Putting Your Money Where Your (Dog’s) Mouth Is: Recovering Costs in a Dangerous Dog Destruction Order Appeal: Smith v. Central Okanagan (Regional District)

There are times when a local government is compelled to commence a court action to protect public safety.  Dangerous dog destruction applications, made pursuant to section 49 of the Community Charter, often fit into this category.   Such applications can be hard fought and drawn out by appeal, the result of which can be expensive for the local government seeking the destruction order.  The light at the end of the tunnel is the potential for recovering costs if successful in court, though the authority for a cost award is not well established in the case law.

That has changed somewhat in the recent decision of Mr. Justice Barrow in Smith v. Central Okanagan (Regional District) 2013 BCSC 1063.  The history of this matter is that the Regional District applied for and was granted a destruction order for the dangerous dog “Diesel” at the Provincial Court level.  The dog owner, Mr. Smith, appealed the decision in B.C. Supreme Court and was partially successful.  At appeal, Justice Barrow confirmed the dog was a dangerous dog and that the dog should not be returned to the owner, but set aside the destruction order.  The parties then made submissions to the court for costs of the appeal.

Cost awards are typically allowed to the successful party in civil cases, but are rarely allowed in criminal or quasi-criminal matters beyond a nominal level.  In considering whether to award costs, Justice Barrow first considered how to properly categorize section 49 applications to determine whether such an application is more akin to a civil or criminal matter.  The Court found that unlike a criminal proceeding, section 49 is not aimed at punishment, imprisonment, or a fine, but it does allow for seizure of personal property (i.e. the dog) without compensation and pursuant to a warrant.  On the civil side of the spectrum, the standard of proof in a section 49 application is a civil standard and the broad purpose of the legislation is public safety.  Based on the above, Justice Barrows held that a section 49 application does not neatly fit into either category, but overall is more akin to a civil proceeding rather than a criminal proceeding.

As a result, the court held that it did have wide discretion to make an order for costs of the appeal, relying upon section 112 of the Offence Act, but held that a costs award would not flow as automatically as it would in a purely civil matter.   In determining the quantum of costs, the court used the scale of costs set out in the Supreme Court Civil Rules and summarily fixed costs payable to the Regional District at 67 percent of the total bill of costs, for a total of $9,987.82 plus $2,365.18 in disbursements.  The percentage reflected the Regional District’s partial success on two of three items at appeal.

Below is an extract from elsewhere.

First-principles data

Within r2SCAN meta-GGA, AlTa3(PO4)6 (R3) (remark: without LO-TO splitting) is found to have a highest Γ-point phonon frequency of 1331 cm⁻¹. RbCu2I3 (Cmcm) was studied in r2SCAN+rVV10 (remark: without LO-TO splitting), where its highest Γ-point phonon frequency equals 178 cm⁻¹. Within r2SCAN meta-GGA, AgBi2RuO8 (Cmmm) (remark: without LO-TO splitting) is found to have a highest Γ-point phonon frequency of 647 cm⁻¹. Within r2SCAN meta-GGA, Mg2Al3CrS8 (R-3m) (remark: without LO-TO splitting) is found to have a highest Γ-point phonon frequency of 423 cm⁻¹. Ca2YIrO6 (P2_1/c) was studied in r2SCAN meta-GGA (remark: has imaginary modes; without LO-TO splitting), where its highest Γ-point phonon frequency equals 743 cm⁻¹. Ca2MgIrO6 (P2_1/c) was studied in r2SCAN meta-GGA (remark: without LO-TO splitting), where its highest Γ-point phonon frequency equals 759 cm⁻¹. Within r2SCAN meta-GGA, Ga2AsS4 (P4/nnc) (remark: has imaginary modes; without LO-TO splitting) is found to have a highest Γ-point phonon frequency of 407 cm⁻¹. Within r2SCAN+U, Ca3CoIrO6 (C2/c) (remark: without LO-TO splitting) is found to have a highest Γ-point phonon frequency of 681 cm⁻¹. Within r2SCAN meta-GGA, ScAg2 (I4/mmm) (remark: without LO-TO splitting) is found to have a highest Γ-point phonon frequency of 213 cm⁻¹. Within r2SCAN+rVV10, AgInTe2 (Pna2_1) (remark: without LO-TO splitting) is found to have a highest Γ-point phonon frequency of 173 cm⁻¹. As measured, AgInTe2 (I-42d) has a highest zone-centre phonon of 168 cm⁻¹ (far-infrared reflectivity). Within r2SCAN+rVV10, AgCdGaTe3 (Cm) (remark: without LO-TO splitting) is found to have a highest Γ-point phonon frequency of 221 cm⁻¹. Ba5Fe4S11 (Pmn2_1) was studied in r2SCAN+rVV10 (remark: without LO-TO splitting), where its highest Γ-point phonon frequency equals 412 cm⁻¹. Within r2SCAN+U, CsMnF4·2H2O (C2/c) (remark: without LO-TO splitting) is found to have a highest Γ-point phonon frequency of 3463 cm⁻¹. Within r2SCAN meta-GGA, half-Heusler HoPdBi (remark: without LO-TO splitting) is found to have a highest Γ-point phonon frequency of 139 cm⁻¹. Within r2SCAN+rVV10, C18H14CuN8 (P-1) (remark: without LO-TO splitting) is found to have a highest Γ-point phonon frequency of 3240 cm⁻¹. K2RuO4 (Pnma) was studied in r2SCAN meta-GGA (remark: has imaginary modes; without LO-TO splitting), where its highest Γ-point phonon frequency equals 861 cm⁻¹. Ti4Co7Ge6 (Im-3m) was studied in r2SCAN meta-GGA (remark: without LO-TO splitting), where its highest Γ-point phonon frequency equals 334 cm⁻¹. Within r2SCAN meta-GGA, Ca3In2Si3O12 (Ia-3d) (remark: without LO-TO splitting) is found to have a highest Γ-point phonon frequency of 984 cm⁻¹. CsTmZnSe3 (Cmcm) was studied in r2SCAN+rVV10 (remark: without LO-TO splitting), where its highest Γ-point phonon frequency equals 238 cm⁻¹. Within r2SCAN meta-GGA, AgAl3As2Se2 (P-4m2) (remark: without LO-TO splitting) is found to have a highest Γ-point phonon frequency of 404 cm⁻¹. Within r2SCAN meta-GGA, CaGa2S4 (Fddd) (remark: without LO-TO splitting) is found to have a highest Γ-point phonon frequency of 411 cm⁻¹. Within r2SCAN+rVV10, Ge3F8 (P2_1/c) (remark: without LO-TO splitting) is found to have a highest Γ-point phonon frequency of 650 cm⁻¹. Within r2SCAN meta-GGA, KNF6 (R-3m) (remark: has imaginary modes; without LO-TO splitting) is found to have a highest Γ-point phonon frequency of 707 cm⁻¹. Within r2SCAN meta-GGA, CoGe (Pnma) (remark: without LO-TO splitting) is found to have a highest Γ-point phonon frequency of 301 cm⁻¹. BaNb4O6 (P4/mmm) was studied in r2SCAN meta-GGA (remark: without LO-TO splitting), where its highest Γ-point phonon frequency equals 561 cm⁻¹. Sr3Bi2 (R-3) was studied in r2SCAN+rVV10 (remark: without LO-TO splitting), where its highest Γ-point phonon frequency equals 142 cm⁻¹. Ag3Bi3GeS8 (R-3m) was studied in r2SCAN meta-GGA (remark: without LO-TO splitting), where its highest Γ-point phonon frequency equals 280 cm⁻¹. Within r2SCAN+rVV10, RbBaPS4 (Pnma) (remark: without LO-TO splitting) is found to have a highest Γ-point phonon frequency of 584 cm⁻¹. Within r2SCAN+rVV10, Sb4Se3 (R-3m) (remark: without LO-TO splitting) is found to have a highest Γ-point phonon frequency of 199 cm⁻¹. Within r2SCAN meta-GGA, MgMnAlS4 (Imma) (remark: without LO-TO splitting) is found to have a highest Γ-point phonon frequency of 398 cm⁻¹. Within r2SCAN+U, gillespite I (BaFeSi4O10) (remark: without LO-TO splitting) is found to have a highest Γ-point phonon frequency of 1283 cm⁻¹. Within r2SCAN meta-GGA, Cs3CdH5 (I4/mcm) (remark: without LO-TO splitting) is found to have a highest Γ-point phonon frequency of 1393 cm⁻¹.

The Regional District also sought an award of the pound charges for holding the dangerous dog, in the amount of $22,216.  The court declined to make an order for the pound charges, holding that it was a necessary expense of the Regional District incurred on behalf of its citizens in their protection.  The court, however, did suggest that had Mr. Smith been entirely unsuccessful in his appeal instead of only partially unsuccessful, the court may have considered the pound charges for the time between the Provincial Court decision and the appeal decision.

This is a useful decision that provides some needed clarity to the issue of costs surrounding section 49 applications.  Though a cost award will typically not compensate a local government for all the legal fees actually expended, the possibility of the court imposing a cost award could deter a dog owner from initiating an appeal and therefore prevent the legal fees from even being incurred in the first instance.